The century of creativity for Australian musicals began in 1920 at Her Majesty’s Theatre, Grote Street, then known as the Prince of Wales Theatre. It was a warm August evening when the audience witnessed the premiere of FFF, the first fully-fledged Australian musical. The strange title reflected the personality of its maverick creator, the bombastic Melbournian Clement John De Garis, who offered a prize to anyone who could correctly guess what ‘FFF’ stood for. No one ever did, but in the audience on opening night was the young Jack Fewster. Born in Adelaide in 1893, he was filled with creative drive and filled with a burning ambition to emulate the world’s greatest songwriter of the day, Irving Berlin, writing songs and musicals.

For Fewster, the experience of FFF triggered a decade of triumph. For De Garis, it triggered financial disaster, ending in tragedy. One cold winter’s morning in 1926, took his own life, leaving behind more than £420,000 in debts. His night of glory had come at a very high price and his greatest creative achievement – the score of FFF, the first Australian musical – was lost.

Tom King (centre)

Fewster’s experience could hardly have been more different. By March 1921, working with Adelaide writer Frederick J. Mills (1876 –1952), he had completed his first musical. Called Yantabinjie, after the outback station where a group of actors and a minister of religion are stranded during a flood, though essentially a comedy, the script of the musical included an extraordinary line from the Aboriginal cook who inquires of the Reverend: “Do you approve of the White Australia Policy?”

However disconcerting such a question might have been to a conventional audience in 1921, it reflected Fewster’s close links to South Australia’s Aboriginal communities and his personal belief about the need to alter Australia’s race laws radically. This is clear from the many documents that reflect his feelings in the Fewster and King Archive of the Performing Arts Collection of South Australia. Yantabinjie was both tuneful and humorous, and was produced at least once in the months after its creation, but perhaps Fewster’s audacity in addressing Australia’s race laws so directly contributed to its subsequent neglect.

In the musical world of Jazz Age Adelaide, Fewster found Tom King, six years his junior and a pianist-composer of superior ability. King became the darling of wealthy Adelaide families, frequently performing at private parties and soirees, making no secret that he was gay.

He formed an enduring relationship with Phil Peake, a dancer who enjoyed a notable theatrical career. Fewster and King were soon joined by Edith Aird, an ebullient and energetic writer who emerged into the literary world of Adelaide after the death of her father in 1917. All three were strong personalities and their work encompassed elements that were indicative of a quietly subversive social outlook.

The Australian Musical: From The Beginning

Their first musical, Yvonne (1926) from an original story by Aird, followed the travails of an Adelaide heiress whose wayward boyfriend keeps disappearing.
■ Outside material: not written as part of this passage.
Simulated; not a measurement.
{"formula": "InVO4", "space_group": "P2/c", "property": "point defect", "of": {"defect": "Eu on In's site"}, "method": {"name": "HSE06 supercell at one k-point, with the atoms held where r²SCAN left them after a search in PBEsol, and corrected for its size", "program": "VASP 6.6.1, with our DFT code for the band gap and the permittivities, and pydefect 0.10.1 for the correction", "known_error": "Levels of a 4f shell weren't checked against measurement, but in r²SCAN Eu's lay 1.1 and 2.9 eV nearer the valence band, in two crystals, than an empirical model of spectra puts them."}, "notes": ["Charges from +2 to −2 were calculated, in a supercell of 96 atoms whose images lie 11.0 Å apart. There, at one mean-value k-point, away from Γ, VASP relaxed 17 defect structures with PBEsol, and then, with r²SCAN, the best at each charge that the defect held. A relaxation stops, often at its first step in the second functional, once it is predicted to gain under 4 meV more in the first or 8 meV in the second, and that gain is counted. One that runs out of steps may have up to 50 meV left. The size correction (after Kumagai and Oba) uses a static permittivity of 19 to 47 by axis.", "Where Eu has a partly filled d or f shell, its levels are less sure, since its structures and spins come from semilocal functionals, and a hybrid too can misplace such a shell. Spin–orbit coupling is left out, though it is strong in the f shell of Eu.", "Each charge's spin was set by Hund's rule. An electron that might trap itself beside it wasn't sought. Only the nearest neighbours are listed, so longer bonds may be left out.", "In such a compound of V, HSE06's gap may be too wide as well as too narrow, and the levels' depths err with it.", "The remaining notes are on the crystal's structure and ground state.", "A real form can lie above another if it is made at high pressure or temperature. DFT can also misrank two forms, as r²SCAN puts rutile above anatase, and hcp Co above bcc.", "The gap in r²SCAN is typically 20 to 30% too narrow, by our tests."], "caution": "Some of these results are doubtful; see the notes after them.", "structure": {"cell": {"a": 4.737, "b": 5.632, "c": 4.942, "beta": 92.15}, "sites": [["In", "2e", 0, 0.2005, 0.25], ["V", "2f", 0.5, 0.6809, 0.25], ["O", "4g", 0.2515, 0.1235, 0.611], ["O", "4g", 0.2897, 0.4032, 0.0441]], "relaxed_in": "r²SCAN", "starting_structure": "a calculated one from the Materials Project"}, "values": {"host_band_gap_eV": 3.04, "stable_charges": null, "transition_levels": [{"charges": "+1/0", "above_valence_band_eV": null, "below_conduction_band_eV": null}]}, "ground_state": {"method": "r²SCAN", "program": "our DFT code", "energy_above_hull_meV_per_atom": 57, "magnetic_order": "none"}, "notes_on_the_results": {"notes": ["VASP then ran HSE06 on three of the defect's structures and on the perfect cell, with the atoms held. Those are the states that were stable in r²SCAN or might become so, with any other spin that lay lowest in PBEsol but that neither of the two could hold, and the hybrid hasn't tested any other charge. The valence-band top is the perfect cell's highest level, moved by r²SCAN's step from its k-point to the true top, and the gap of 3.0 eV is HSE06's by our DFT code.", "A carrier is widely spread in the hybrid. In so small a cell its exchange with itself and the size correction then make its level too deep, so that isn't settled.", "As the Fermi level rises through the gap, the defect's charge seems to go from +1 to 0. (+1/0) isn't settled, and came out 0.06 eV above the valence-band top and 2.98 eV below the conduction-band bottom. No negative state was found to be stable in the gap.", "Counting from the valence-band top, the study from r²SCAN's energies, in the same gap, has (0/−1) at 2.84 eV. Not all of that study's levels are settled.", "At a charge of 0, with six unpaired electrons and 99% of the atoms' spin on one Eu, it has 6 O at 2.17 to 2.46 Å, where In had 6 O at 2.08 to 2.30 Å. At a charge of +1, with five unpaired electrons and 79% of the atoms' spin on one Eu, it has 6 O at 2.16 to 2.44 Å, where In had 6 O at 2.08 to 2.30 Å.", "In HSE06 some of the charge is in a band at a charge of −1, so that state is left out.", "At a charge of +1 a carrier has a wide orbital, which in so small a cell gains up to 0.12 eV too much by exchange with itself, so it may be bound that much less.", "The remaining notes are on the crystal's structure and ground state.", "The crystal lies 57 meV per atom above another structure of this formula, a measured one (COD 2106117) in space group Cmcm."]}, "run_times": {"this_property": ["Our DFT code, r²SCAN single point (12 atoms, 72 k-points): 10 s on 4 vCPUs (AMD EPYC).", "Our DFT code, HSE06 single point with band energies (12 atoms, 72 k-points, bands at 2 k-points): 41 s on 16 vCPUs (AMD EPYC).", "Our DFT code, r²SCAN single point with band energies (12 atoms, 160 k-points, bands at 4 k-points): 9 s on 4 vCPUs (AMD EPYC).", "Our DFT code, r²SCAN DFPT Γ-point phonons, permittivity and Born charges with their ground state (12 atoms, 108 k-points, further k-points of its own for the field's response): 29 s on 16 vCPUs (AMD EPYC).", "pydefect, finite-size charge corrections, 21 runs: 1 to 3 s each on 4 vCPUs, summing to 48 s.", "Its runs, timed or not, include those on the perfect crystal, and the semilocal search for the defect's structures."]}}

Aided by a genie, Yvonne eventually finds herself praying to Buddha in a cherry blossom garden in Japan. Juanita (1929) was similarly improbable and focused on the travels of Cedric, a young South Australian farmer who, bereft of female company, leaves his remote sheep station and travels to Spain in search of a partner. There he finds Juanita and, having impressed her with the standout number ‘Fidgety Feet’ (danced in the Theatre Royal production by Phil Peake – ‘The Fred Astaire of Adelaide’), they dance the tango until dawn.

Footnotes (1930) and Better Times (1931) followed, then Dutini: A Song of India. This was the trio’s most ambitious musical and played successfully at Adelaide’s beautiful Theatre Royal in 1931. Its mournful story of the young Hindu priestess who breaks her vows with the Australian soldier who is already engaged to Ruby, an English girl, contained some of their fi nest music and reflected the change from Jazz Age to Depression. The Moon Dream (1932) brought Adelaide’s primacy to an end, but not the unique creativity which is one of the city’s greatest attributes.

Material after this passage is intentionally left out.